APG, one of the world’s largest institutional investors, has released a corporate governance policy in which it makes clear that the boards of companies must take sustainability, shareholder and stakeholder interests into account when making decisions.
The fund manager’s head of sustainability and governance, Claudia Kruse (pictured), says the corporate governance and voting policy attempts to “internationalise” the standards of governance APG expects from approximately 4000 companies it invests in around the world.
“This policy is much more international in its outlook than before and takes as its starting point the guidelines from the ICGN [International Corporate Governance Network], OECD guidelines and the ten principles of the UN global compact,” Kruse says.
“Our expectations are framed so they are applicable internationally.
“Previously, we had a much more Dutch frame of reference for the voting policy.”
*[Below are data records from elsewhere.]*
# Output of a DFT surrogate for real and hypothetical materials

Ta21.7Zr8O70.3 glass / ML-r²SCAN+rVV10 (remark: a learned potential made the glass) / formation energy -3.18 eV/atom
Ba2SrW3O12 [Pbcm] / ML-r2SCAN / predicted band gap 3.41 eV
ω-titanium, dilute Al dopant / ML-r2SCAN / heat of solution from its element -0.91 eV
Sb2GeTe4 [Pnma], manganese incorporated on the germanium sublattice, growth conditions giving the lowest defect formation energy / ML-r²SCAN with HSE06 band edges (remark: further charges may be stable) / formation energy with Fermi level in mid gap 0.14 eV
CuMgCoO3 [P2_1/c] / ML-r2SCAN (remark: without LO-TO splitting) / highest zone-center phonon frequency 655 cm⁻¹
Mg3InN3 [P2/m] / ML-r2SCAN / predicted band gap 1.20 eV
KFe(HPO3)2 [P6_3mc] / ML-r²SCAN+U (remark: without LO-TO splitting) / highest zone-center phonon frequency 2577 cm⁻¹
molybdic anhydride [P4/ncc], neutral missing molybdenum atom, molybdenum chemical potential at its upper limit / ML-r2SCAN / formation energy 11.83 eV
Si23.2Al6.7Ti5.3O61N3.9 glass / ML-r2SCAN (remark: a learned potential made the glass) / formation energy -2.83 eV/atom
BaNiSn2Ge(101) slab [I4mm] / ML-r2SCAN / adsorption energy of CO by r2SCAN -1.69 eV
S3La [P4/mmm] / ML-r2SCAN / shear modulus 26.3 GPa
normal spinel magnesium thioindate, (In_Mg + Mg_In) defect complex, charge: 0 / ML-r2SCAN / energy to exchange two nearby atoms 0.54 eV
amorphous Sb11Ge14Te75 / ML-r²SCAN+rVV10 (remark: a learned potential made the glass) / density 5.63 g/cm³
ZnCO3·5H2O [P-1] / ML-r²SCAN+rVV10 / mean electron effective mass 0.58 electron masses
La19.4W8.2Nb5.3O67.1 glass / ML-r²SCAN+rVV10 (remark: a learned potential made the glass) / formation energy -3.23 eV/atom
a-HfSiO4 with a Cr3Ag overlayer / ML-r2SCAN (remark: a learned potential made the glass) / unrelaxed work of separation 0.67 J/m²
Si36.4Ca5.4O18N40.1 glass / ML-r²SCAN+rVV10 (remark: a learned potential made the glass) / density 2.89 g/cm³
tetragonal FePt(001)/cubic GaN(110) interface / ML-r²SCAN+rVV10 with HSE06 band edges (remark: this method failed a lab check) / electron barrier 0.88 eV
Co3MnSe4 [Pmn2_1], selenium-on-manganese antisite, growth conditions giving the lowest defect formation energy / ML-r²SCAN with HSE06 band edges (remark: further charges may be stable) / formation energy with Fermi level in mid gap 1.49 eV
amorphous Ge31Se58Te11 / ML-r²SCAN+rVV10 (remark: a learned potential made the glass) / density 4.35 g/cm³
cubic RbF(100)/tetragonal AlInP2(100) [zincblende (110)] / ML-r²SCAN+rVV10 (remark: this method failed a lab check) / work of separation 0.45 J/m²
rhombohedral Ca2PI(10-14) on rhombohedral BiAlO3(11-20) / ML-r²SCAN+rVV10 with HSE06 band edges / valence offset (film less substrate) 2.34 eV
Ba4Ga6O13 [I-43m], (411) surface / ML-r2SCAN / ionization potential 4.34 eV
amorphous Sb17Ge5Te78 / ML-r²SCAN with HSE06's shift (remark: a learned potential made the glass; this method failed a lab check) / predicted Tauc gap 0.50 eV
TaReO6(001) slab [P-42_1m] / ML-r²SCAN+rVV10 / surface energy 0.42 J/m²
Sc2Ni2Ca [P4/mbm] / ML-r2SCAN / shear modulus 21.9 GPa
Si0.1875Ge0.6875Sn0.125/Si0.78125Ge0.21875 heterojunction, (001) orientation, at the in-plane lattice constant of Si0.5Ge0.5 / ML-HSE06+SOC (remark: this method failed a lab check) / hole barrier from the first layer into the second 0.77 eV
Ba0.5Pb0.5Hf0.25Ti0.75O3/BiSc0.75In0.25O3 heterojunction, (001) orientation, at the in-plane lattice constant of KTaO3 / an ML model of a dielectric-dependent hybrid+SOC (remark: this method failed a lab check) / electron barrier from the first layer into the second 1.10 eV
Hf13.2Nb10.1Mg6.9Al4.5O65.3 glass / ML-r²SCAN with HSE06's shift (remark: a learned potential made the glass; this method failed a lab check) / predicted Tauc gap 4.46 eV
LaScO3/YGa0.25Lu0.75O3 heterojunction, (001) orientation, at the in-plane lattice constant of BaHf0.25Ge0.75O3 / an ML model of a dielectric-dependent hybrid+SOC (remark: this method failed a lab check) / electron barrier from the first layer into the second 0.06 eV
ZnPd4O4·2H2O [C2/c] / ML-r2SCAN / shear modulus 35.2 GPa
bcc columbium, dilute Na dopant / ML-r2SCAN / heat of solution from its element 2.28 eV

Kruse says the policy was also informed by collaborative work APG undertakes as a member of numerous international networks, including the UN-backed PRI, as well as the experience of its internal portfolio managers, who manage approximately 80 per cent of APG’s assets.
“We have very close connections with our portfolio managers, who for example often have a clear view on how companies should be appropriately incentivised, and it has produced very interesting discussions about how an alignment of interests between management and shareholders can be achieved,” Kruse says.
“And also, how an alignment between strategy and incentives can be achieved.”
The new voting policy seeks to link non-financial environmental, social and governance (ESG) factors to the remuneration policies of companies, where relevant.
APG expects boards to consider whether it is appropriate to include these ESG factors in its remuneration policy because they can have an impact on the long-term value of the company.
It also supports clawback provisions on remuneration packages.
“Compared to the past, we make much stronger references to our expectations around sustainability targets within the remuneration strategy, for example,” Kruse says.
“We have been much more explicit about our expectation that there be some form of board responsibility for sustainability, and while we are not prescriptive about what that should look like we do think it should be addressed.”
Kruse says that all the criteria that form part of a company’s remuneration policy must be measurable, relevant to the company, and transparent.
“If we have serious concerns about the sustainability performance of a company we may use our voting rights, and our ability to vote on routine items on the agenda, to express such dissatisfaction,” she says.
“That could be on such things as that we don’t support a report on accounts, or the re-election of a director.”
The fund manager does not support linking targets, and therefore incentives, to rankings in sustainability indexes.
Kruse says that APG has seen in the Netherlands a move by many companies to link incentives to ESG targets, but it is important to have a model that is consistent with good management principles generally.
“These targets should meet the tests that financial targets should meet, namely, that they are relevant, challenging and precise, and that management can actually affect the achievement of the targets,” she says.
“In our view, sustainability indices bring together too many aspects when determining a ranking, and don’t single out the specific performance aspects most relevant to a company.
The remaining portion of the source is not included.